The code below is close to what I'm trying to do. I have an RDD of dataframes and I want to append those dataframes to make up 1 dataframe in the end.
import org.apache.spark.sql.SparkSession
//scalastyle:off
object test{
def main(args: Array[String]): Unit = {
val spark = SparkSession.builder()
.appName("Ingester")
.master("local[2]")
.getOrCreate()
val rdd = spark.sparkContext.parallelize(List(spark.emptyDataFrame, spark.emptyDataFrame))
rdd
.fold(spark.emptyDataFrame)(_.union(_))
}
}
For some reason I get an NPE when trying to do this.
Caused by: java.lang.NullPointerException
at org.apache.spark.sql.Dataset$.ofRows(Dataset.scala:73)
at org.apache.spark.sql.Dataset.withSetOperator(Dataset.scala:3313)
at org.apache.spark.sql.Dataset.union(Dataset.scala:1834)
at test$$anonfun$main$1.apply(test.scala:14)

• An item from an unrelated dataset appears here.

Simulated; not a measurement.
{"formula": "Nb2Rh3Pt", "space_group": "Cmmm", "property": "electric field gradients and quadrupole couplings", "method": {"name": "r²SCAN", "program": "our DFT code", "known_error": "In our tests on 74 crystals, 83 quadrupole couplings of various elements lay typically 10% from the measured ones, and within 25% four times in five, though small ones can be far off."}, "notes": ["The gradients are for atoms at rest. Vzz is the tensor's principal value of largest size. A coupling is the size of eQVzz/h, for the isotope's tabulated quadrupole moment Q (Stone, IAEA, INDC(NDS)-0833, 2021). A site's number counts its element's sites in the structure's order. The gradients are calculated with harder PAW data than usual, which can change the gradients at elements other than Pt by about a tenth.", "Spin–orbit coupling is left out, which can move the gradients at and beside Pt. In our tests it moved some heavy elements' by next to nothing, and Bi's in Bi₂Se₃ by over half.", "The gradient at Pt is what is left of large parts that cancel. In our repeats of gradients over 0.3 × 10²¹ V/m² that passed our other checks, our DFT code's and VASP's sizes differed by over a quarter at 3 of 36 sites of Pd and 12 of 55 of Pt."], "caution": "Some of these results are doubtful; see the notes after them.", "structure": {"cell": {"a": 3.946, "b": 12.05, "c": 3.823}, "sites": [["Nb", "4i", 0, 0.3413, 0], ["Rh", "2c", 0.5, 0, 0.5], ["Rh", "4j", 0, 0.1673, 0.5], ["Pt", "2a", 0, 0, 0]], "relaxed_in": "r²SCAN", "starting_structure": "a calculated one from the Alexandria database"}, "values": {"sites": {"Nb": {"Vzz_1e21_V_per_m2": -1.84, "asymmetry": 0.26, "isotope": "93Nb", "quadrupole_coupling_size_MHz": 14.2, "highest_NQR_line_MHz": 2.36}, "Rh1": {"Vzz_1e21_V_per_m2": -3.51, "asymmetry": 0.69}, "Rh2": {"Vzz_1e21_V_per_m2": -3.67, "asymmetry": 0.98}}}, "ground_state": {"method": "r²SCAN", "program": "our DFT code", "energy_above_hull_meV_per_atom": 50, "magnetic_order": "none"}, "notes_on_the_results": {"notes": ["By Löwdin's projections, Pt's d orbitals hold 8.84 electrons, and dxy + dx²−y² − (dxz + dyz)/2 − dz² is +0.01, with z along the axis of Vzz. These counts move charge from anions to cations, so they compare only between sites with like neighbours, and to about 0.03 electron. A positive imbalance makes Vzz more positive, but uneven p orbitals, which aren't counted, often outweigh it.", "At Nb, Rh1 and Rh2, a coarser mesh of k-points may change the gradient by up to a quarter, or by 0.04 × 10²¹ V/m² where it is small.", "Where the asymmetry is near 1, Vzz's sign and axis say little."]}, "run_times": {"this_property": ["Our DFT code, r²SCAN single point with electric field gradients (6 atoms, 4,500 k-points, 800 eV cutoff): 41 s on 16 vCPUs (AMD EPYC).", "Our DFT code, r²SCAN single point with electric field gradients (6 atoms, 2,080 k-points, 800 eV cutoff): 76 s on 4 vCPUs (AMD EPYC).", "Our DFT code, r²SCAN single point (6 atoms, 972 k-points): 28 s on 4 vCPUs (AMD EPYC).", "Together these used 18 vCPU-minutes."]}}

at test$$anonfun$main$1.apply(test.scala:14)
at scala.collection.TraversableOnce$$anonfun$foldLeft$1.apply(TraversableOnce.scala:155)
at scala.collection.TraversableOnce$$anonfun$foldLeft$1.apply(TraversableOnce.scala:155)

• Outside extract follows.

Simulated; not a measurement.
{"formula": "AuSb2Xe2F12", "space_group": "P-1", "property": "altermagnetism and spin splitting", "method": {"name": "r²SCAN+rVV10", "program": "dft", "known_error": "Its classing of a given order agreed with a second analysis for all 137 antiferromagnets in our tests, so it is as sure as the calculated order and structure."}, "notes": ["The values leave out spin–orbit coupling.", "The remaining notes are on the crystal's structure and ground state.", "Without a U, the gap in r²SCAN+rVV10 of a compound with moments on an open d shell can be several times too narrow.", "r²SCAN+rVV10 can choose the wrong magnetic order, or give one to a crystal that really has none."], "caution": "The crystal's structure or ground state is in some doubt; see the notes after the results.", "structure": {"cell": {"a": 5.111, "b": 7.622, "c": 7.81, "alpha": 93.03, "beta": 89.8, "gamma": 100.1}, "sites": [["Au", "1a", 0, 0, 0], ["Sb", "2i", 0.4495, 0.6965, 0.7503], ["Xe", "2i", 0.0561, 0.7994, 0.2724], ["F", "2i", 0.1405, 0.6531, 0.8851], ["F", "2i", 0.2215, 0.2347, 0.3573], ["F", "2i", 0.277, 0.5844, 0.5517], ["F", "2i", 0.3776, 0.1726, 0.0385], ["F", "2i", 0.3584, 0.9189, 0.7014], ["F", "2i", 0.4493, 0.5132, 0.1804]], "relaxed_in": "r²SCAN+rVV10", "starting_structure": "a calculated one from the Materials Project"}, "values": {"is_altermagnet": false, "largest_spin_moment_within_a_sphere_μB": 0.49}, "ground_state": {"method": "r²SCAN+rVV10", "program": "dft", "energy_above_hull_meV_per_atom": 0, "magnetic_order": "antiferromagnetic"}, "notes_on_the_results": {"notes": ["In the calculated order, spins are opposed in all of the Au–Au pairs at 5.11 Å. The real crystal's pattern can be another.", "It isn't an altermagnet, since a translation takes one spin's atoms to the other's, which makes the two spins' bands the same at every k-point. None of the orders that were searched is one.", "The remaining notes are on the crystal's structure and ground state.", "The crystal's relaxation moved far from the starting structure."]}}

at scala.collection.Iterator$class.foreach(Iterator.scala:742)
at org.apache.spark.InterruptibleIterator.foreach(InterruptibleIterator.scala:28)
at scala.collection.TraversableOnce$class.foldLeft(TraversableOnce.scala:155)

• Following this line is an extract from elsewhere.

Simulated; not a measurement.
{"formula": "KNpF4", "space_group": "Cmmm", "property": "Bader charges", "method": {"name": "r²SCAN+U (U = 1 eV on Np), with Bader's analysis of the density", "program": "our DFT code", "known_error": "In our tests on over 100 crystals, our DFT code's and VASP's mean charges of an element differed by 0.01 e in the median, and by about 0.3 e at most, in perchlorates, where our DFT code's match a calculation with all the electrons."}, "notes": ["A Bader charge is not an oxidation state: in a salt it's usually smaller, and in an alloy it also counts how the atoms share the space.", "Our own script averages the atoms' charges, and gives any maximum of the density on a bond between two like atoms of a non-metal or metalloid to those atoms.", "The values leave out spin–orbit coupling.", "The remaining notes are on the crystal's structure and ground state.", "The ground state's moments on neptunium are the spins alone, without the orbital moments that spin–orbit coupling brings. The real moments on neptunium, and their order, may be quite different, or they may vanish.", "With spin–orbit coupling a gap in r²SCAN+U is usually too narrow, so it needn't be nearer the real one than the gap without.", "r²SCAN+U can choose the wrong magnetic order, or give one to a crystal that really has none."], "caution": "The crystal's structure or ground state is in some doubt; see the notes after the results.", "structure": {"cell": {"a": 5.706, "b": 5.754, "c": 6.163}, "sites": [["K", "2a", 0, 0, 0], ["Np", "2c", 0.5, 0, 0.5], ["F", "8m", 0.25, 0.25, 0.2846]], "relaxed_in": "r²SCAN+U (U = 1 eV on Np)", "starting_structure": "a calculated one from the Alexandria database"}, "values": {"mean_charges_e": {"K": 0.9, "Np": 2.37, "F": -0.82}, "mean_basin_volumes_Å3": {"K": 18.3, "Np": 18.7, "F": 15.3}}, "ground_state": {"method": "r²SCAN+U", "program": "our DFT code", "energy_above_hull_meV_per_atom": 0, "magnetic_order": "antiferromagnetic"}, "notes_on_the_results": {"notes": ["The basins leave out 3% of the cell, where the density is under 0.001 electrons per bohr³.", "The remaining notes are on the crystal's structure and ground state.", "The crystal's structure is within 0.1 Å of space group P4/mmm.", "An order of the f orbitals strains the crystal by up to 0.5% and shifts atoms by up to 0.03 Å, which is averaged out in the structure that is given."]}, "run_times": {"this_property": ["Our DFT code, r²SCAN+U single point with Bader charges (12 atoms, 192 k-points, spin-polarised): 14 s on 16 vCPUs (AMD EPYC)."]}}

at org.apache.spark.InterruptibleIterator.foldLeft(InterruptibleIterator.scala:28)
at scala.collection.TraversableOnce$class.fold(TraversableOnce.scala:210)
at org.apache.spark.InterruptibleIterator.fold(InterruptibleIterator.scala:28)
at org.apache.spark.rdd.RDD$$anonfun$fold$1$$anonfun$19.apply(RDD.scala:1096)
at org.apache.spark.rdd.RDD$$anonfun$fold$1$$anonfun$19.apply(RDD.scala:1096)
at org.apache.spark.SparkContext$$anonfun$33.apply(SparkContext.scala:2130)
at org.apache.spark.SparkContext$$anonfun$33.apply(SparkContext.scala:2130)
at org.apache.spark.scheduler.ResultTask.runTask(ResultTask.scala:87)
at org.apache.spark.scheduler.Task.run(Task.scala:109)
at org.apache.spark.executor.Executor$TaskRunner.run(Executor.scala:345)
at java.util.concurrent.ThreadPoolExecutor.runWorker(ThreadPoolExecutor.java:1149)
at java.util.concurrent.ThreadPoolExecutor$Worker.run(ThreadPoolExecutor.java:624)
at java.lang.Thread.run(Thread.java:748)
Does anybody know why this happens?